Hong Kong Strategic Commodities Regulations Circular
The Hong Kong Trade and Industry Department (“TID”) released Strategic Trade Controls Circular No. 5/2020 (“Circular“) on 2 July 2020. Notwithstanding changes to the US rules, the TID emphasized that there would be no change to Hong Kong’s autonomous strategic commodities regime. The Circular also reiterated the announcement by the US BIS that US export authorization (usually in the form of a BIS-issued individual validated license) would now be required for various US-origin items. It also highlighted a non-exhaustive list of Export Control Classification Numbers (“ECCNs”) that require US authorization, including 3A001, 3A002.h, 3B001, 3B002, 3C002.a, 3C005, 3C006, 5A001, and 5B001.
Furthermore, as Hong Kong also independently requires licensing for strategic commodity imports, in-territory transfers and exports (with TID generally requiring demonstration of US authorization before it will grant the Hong Kong license), the Circular also specifically advised that Hong Kong licenses granted on the basis of US Licence Exception GBS will now be unavailable, and that the TID would liaise with relevant Hong Kong licensees for the cancellation of unused licenses.
What To Expect Next
In response to the above actions by the US government, the Ministry of Foreign Affairs of China stated that China opposes such actions and will take necessary countermeasures. Details of such countermeasures are still to come.

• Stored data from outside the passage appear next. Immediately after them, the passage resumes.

AM05 run on KLaC2O6 (Cm), (001) in-plane biaxial strain of +3% finished: volume = 14.1 A^3/atom
PET-OMat-S (machine-learned potential) run on CoNi2Cu2 (R3m), pressure: 15 GPa finished: volume = 10.4 A^3/atom
PET-OMat-S (machine-learned potential) run on CdZn5S6 (Cm), +1.6% biaxial strain in the (100) plane finished: volume = 21.5 A^3/atom
PBEsol run on wurtzite ZnSe, (0001) in-plane biaxial strain of +1.5% finished: volume = 22.9 A^3/atom; vs measured: unstrained ZnSe (P63mc): volume = 22.39 Å³/atom (diffraction)
SevenNet-l3i5 (machine-learned potential) run on NiMnSb (I-4m2) (remark: not the ground state) finished: volume = 17.1 A^3/atom; vs measured: NiMnSb (F-43m): volume = 17.23 Å³/atom (diffraction)
r2SCAN run on Ta5Al2C3 (R-3m) finished: volume = 13.7 A^3/atom
PBE run on Hf4AlN3 (P63/mmc) finished: volume = 13.7 A^3/atom
PBE run on InGaAl2O6 (R3), (10-10) in-plane biaxial strain of -1% finished: volume = 10.0 A^3/atom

Pb2MgSSe2 in Immm, (010)-plane biaxial strain: +3%, cell clamped out of plane
functional: PBEsol
mean distance to the nearest neighbour: 2.864 Å
shortest distance from Se to its first shell of neighbours: 2.800 Å
longest distance from Se to its first shell of neighbours: 3.248 Å

Al4N3Cl3, freestanding sheet, at the lattice parameters of Ga4N3Cl3
functional: LDA
mean distance to the nearest neighbour: 1.921 Å
height between the outermost atoms: 5.375 Å
mean distance from the Al site to its first shell of neighbours: 1.894 Å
Computed values

Task: estimate the mTASK result for Ga5SbAs2Se3 (space group Pmm2).
Answer: harmonic average of the effective mass of holes over crystal directions 0.213 mₑ

Q: What does PET-MAD-S 1.6 (machine-learned potential) give for Nb8Rh (space group I4/mmm) (remark: without LO-TO splitting)?
A: The top zone-centre optical mode is 225 1/cm.

Q: What does r2SCAN+D3(BJ) give for an atomically thin sheet of SnTeS4 (space group C2/m) (5 layers thick) (remark: doubtful)?
A: The electron band mass is 0.40 mₑ.

Task: estimate the r²SCAN result for the (10-10) surface of Ta2RuFe3 (space group P63/mmc) (slab thickness = 4.1 Å).
Answer: average nearest-neighbor distance ⟨dNN⟩ 2.507 Å, extent of the slab's atomic coordinates along the surface normal 2.984 Å and smallest interatomic separation 2.334 Å

Q: What does r2SCAN+rVV10 give for Hf2Ta3Nb2C7 (space group R-3m)?
A: The density of states within about 0.4 eV of the Fermi energy is 0.277 states/eV per atom.

Task: estimate the r2SCAN+rVV10 result for a Ge_O center (next to 1 Sn) in Ruddlesden-Popper dibarium stannate (space group I4/mmm) (1/20 substitution) (remark: doubtful: it includes the strain energy of another functional's geometry).
Answer: substitution energy 7.82 eV

Q: What does SevenNet-l3i5 (machine-learned potential) give for IrNiSi4 (space group R-3m)?
A: The min. optical phonon freq. at Γ (imag. as negative) is 60.58 1/cm.

Task: estimate the GGA-PBEsol result for Rb2Li4Br5Cl (space group C2).
Answer: average volume per atom 26.0 Å³ per atom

DFT results

TiWC2 (P63/mmc) was studied in DFT (r2SCAN), where its density equals 10.50 g/cm³, its energy above competing phases equals 9 meV/atom, its cohesive energy equals 7.57 eV/atom and its states at Fermi level equals 0.09 per eV per atom.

Computed values

CdZnNCl(11-20) slab (#160), 6.9 Å thick by PBE+D3 (remark: doubtful: it includes the strain energy of another functional's geometry) => surface energy 0.63 J m-2
SnGe (F-43m), (110) surface, 6.5 Å film, hydrogen-capped by PBEsol => E_surf with the bulk solid and H2 molecules as reference states 0.429 J m-2
NaScZn4N4 (P2/m) by PBEsol => electron effective mass 0.14 m_e
WMoSi4 (P4/mmm) by PW91 => N(E) within ~0.4 eV of EF 0.134 states/eV per atom
NbMo(100) slab (#65), 9.7 Å thick by PBE => surface energy 3.07 J m-2
Hf4TiCN4 (#8), point defect C_i (q = 0), 30-atom simulation cell, with respect to the elemental phases by MACE-MPA-0 (machine-learned potential) => formation energy E_f 3.95 eV
Hf3TiS8 (P-3m1) by PBE+D3(BJ) => enthalpy of mixing ΔH_mix from the P-3m1 end members HfS2 and TiS2 14.57 meV atom⁻¹
SnSi9C2 (#8) by PBEsol => unit-cell parameter a 12.23 Å, b 3.589 Å, c-axis lattice parameter 10.34 Å
Fe3Al (Fm-3m), (110) surface, 4.0 Å film by PBEsol => WF 4.76 eV
zincblende gallium(III) nitride(110) slab (#216), 7.9 Å thick by HSE06@PBE => conduction band minimum below the vacuum level 3.89 eV [observed: GaN (wurtzite, P63mc): electron affinity 4.1 eV (298 K)]
ZrTiVN3 (#156) by PBEsol (remark: without LO-TO splitting) => maximum zone-center phonon frequency (no LO-TO splitting) 602 cm-1
WMoS4 (#8), 2D slab, layer count 2 by HSE06@PBE => theoretical direct band gap 2.222 eV [observed: bulk Mo0.5W0.5S2 (alloy, 2H, P63/mmc): smallest direct gap 1.94 eV (80 K, reflectance spectroscopy)]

When vacancy-compensated Ca-doped Pca2₁ HfO2, Ca on 3.12% of cation sites and vacancies on 1.56% of O sites ((001)-oriented film at +2% biaxial strain, single Hf31CaO63 special quasirandom structure) is calculated with r²SCAN+rVV10, the effective coordination number of Ca is 5.9, the mean bond distance of Ca to its bonded neighbours is 2.317 Å, the effective coordination number of Hf is 6.6, the mean bond distance of Hf to its bonded neighbours is 2.140 Å, the effective coordination number of O is 3.3 and the mean bond distance of O to its bonded neighbours is 2.142 Å. When tetragonal P42/nmc ZrO2 with Ca substituting 3.12% of the cation sites and charge-compensating vacancies on 1.56% of the O sites (coherent with the (111) plane of the polar phase at -1% biaxial strain, in its own most stable orientation, one SQS supercell (Zr31CaO63)) is calculated with r²SCAN+rVV10, the effective coordination number of Ca is 6.7, the mean bond distance of Ca to its bonded neighbours is 2.318 Å, the effective coordination number of Zr is 6.7, the mean bond distance of Zr to its bonded neighbours is 2.153 Å, the effective coordination number of O is 3.4 and the mean bond distance of O to its bonded neighbours is 2.157 Å.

In addition, we may see additional actions against China/Hong Kong from the US government as it calls upon China to “honor its commitments and obligations in the Sino-British Joint Declaration” with respect to Hong Kong. Both State and Commerce have indicated further actions are being evaluated. Please refer to our prior blog post for a discussion of potential additional measures that have been explicitly mentioned by the US Administration. This is a rapidly evolving landscape, and we will continue to monitor developments in both the United States, China and Hong Kong.